“In many ways, what the Obama administration is committed to is out-Rumsfelding Rumsfeld,” said Aziz Rana, speaking at the Law School on March 25. Rana, Associate Professor of Law, was one of four participants in “The Next Four Years in Counterterrorism Policy,” a panel organized by Chantal Thomas, Professor of Law and Director of the Clarke Initiative for Law and Development in the Middle East and North Africa. Joining him were the Law School’s Jens Ohlin, Sarah Kreps of Cornell’s Department of Government, and Wadie Said of the University of South Carolina.
Speaking first, Rana compared the current administration’s security policy with its predecessor’s, noting its cultivation of a global detention system that sub-contracts much of the work to allies. “Even if what we have now is much more proceduralized,” he said, “that doesn’t mean it’s going to be significantly less coercive than Bush-era practices that were ad-hoc and discretionary.”
Focusing on domestic detention and prosecution, Said addressed the federal prosecution of terror suspects, as well as the use of informants, which has trickled down to the local level. “When challenged, senior law enforcement officials — starting from Attorney General Holder to FBI Director Mueller to NYPD Chief Raymond Kelly — say, ‘look, this is an invaluable tactic that we must use, and we’re going to stick to it even at the costs of marginalizing, alienating, and criminalizing a whole community,’” he remarked, adding, “Those are my words at the end.”
Another prominent topic was drone policy. Ohlin examined the “privilege of combatancy,” which licenses combatants to kill enemy soldiers, and questioned whether and how drones or their operators could qualify. He also discussed the recent proposal of a “drone court,” to oversee strikes. Such a body, he argued, could create a “system of perverse incentives” for the administration, deterring it from targeting killings of prominent individuals and toward “signature strikes” aimed at groups believed to be militants but without confirmed identities.

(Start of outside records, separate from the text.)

Calculated properties

| Formula | Space group | System | Theory | Remark | Result | experimental value |
|---|---|---|---|---|---|---|
| Mg2ZnBi2 | #156 | - | DFT (PBEsol) | - | lowest optical phonon at the zone centre (negative if imaginary) 43.63 cm⁻¹ | - |
| InGaN2 | #156 | - | DFT (r2SCAN) | without LO-TO splitting | highest zone-center phonon 661 cm⁻¹ | - |
| Sr3As2 | #164 | - | DFT (PBEsol) | - | formation energy -1.11 eV per atom | Sr3As2 (phase not stated): formation enthalpy -147.3 kcal/mol (298 K) |
| TaMo | #227 | - | PBEsol+SOC | - | density of states within about 0.2 eV of the Fermi level 0.675 states/eV per atom; mean Fermi velocity 6.937 10⁵ m/s | - |
| Au4In7Pd | #215 | - | DFT (PBEsol) | - | formation energy -0.20 eV per atom | - |
| Y3Ir2Cu | #123 | - | DFT-LDA | doubtful | density of states within about 0.2 eV of the Fermi level 0.562 states/eV per atom | - |
| Ti2TaAu | Ama2 | - | DFT (PBEsol) | - | phonon-limited resistivity at 300 K 37.3 μΩ cm | - |
| BaBi2O4 | #166 | - | SevenNet-0+D3(BJ) (machine-learned potential) | without LO-TO splitting | highest zone-center phonon 657 cm⁻¹ | - |
| LaNiGa5 | #123 | - | hybrid DFT (HSE06) | - | calculated band gap 0.00 eV | - |
| Zr4CdAg | #123 | - | DFT (PBEsol) | without LO-TO splitting | highest zone-center phonon 188 cm⁻¹ | - |
| NbSi4GeC4 | #8 | - | DFT (r2SCAN) | without LO-TO splitting | highest zone-center phonon 833 cm⁻¹ | - |
| GaAl4As2N3 | #5 | - | DFT (r2SCAN) | - | mean distance from the As site to its 4 nearest neighbours 2.384 Å | - |
| MgLaAgP2 | Cm | - | DFT (PBEsol) | - | highest zone-centre vibration of the computed cell 313.4 cm⁻¹ | - |
| ZrHfZn | #107 | - | DFT (PBEsol) | - | volume 19.4 Å³ per atom | - |
| Mg3HgTe4 | #215 | - | DFT (PBEsol) | - | lowest optical phonon at the zone centre (negative if imaginary) 30.32 cm⁻¹ | - |
| MgO | #225 | +3.6% biaxial strain in the (110) plane | DFT (r2SCAN) | - | volume 9.8 Å³ per atom | unstrained MgO (Fm-3m): volume 9.44 Å³/atom (diffraction) |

Kreps, meanwhile, examined drone policy as a tool for shielding the public from the costs of war and thus removing incentives to demand peace. “When wars can be fought without young men and women going into battle to kill and be killed, governments don’t have to offer justifications for what they’re doing,” she observed. “This insulation from the costs and consequences will mean that leaders won’t have to obtain popular permission to go to war.”
“If anything,” said Thomas at the end of the discussion, “the drones are announcing to us that we’ve officially broken whatever boundary might have existed previously between law and war, between peacetime and wartime.”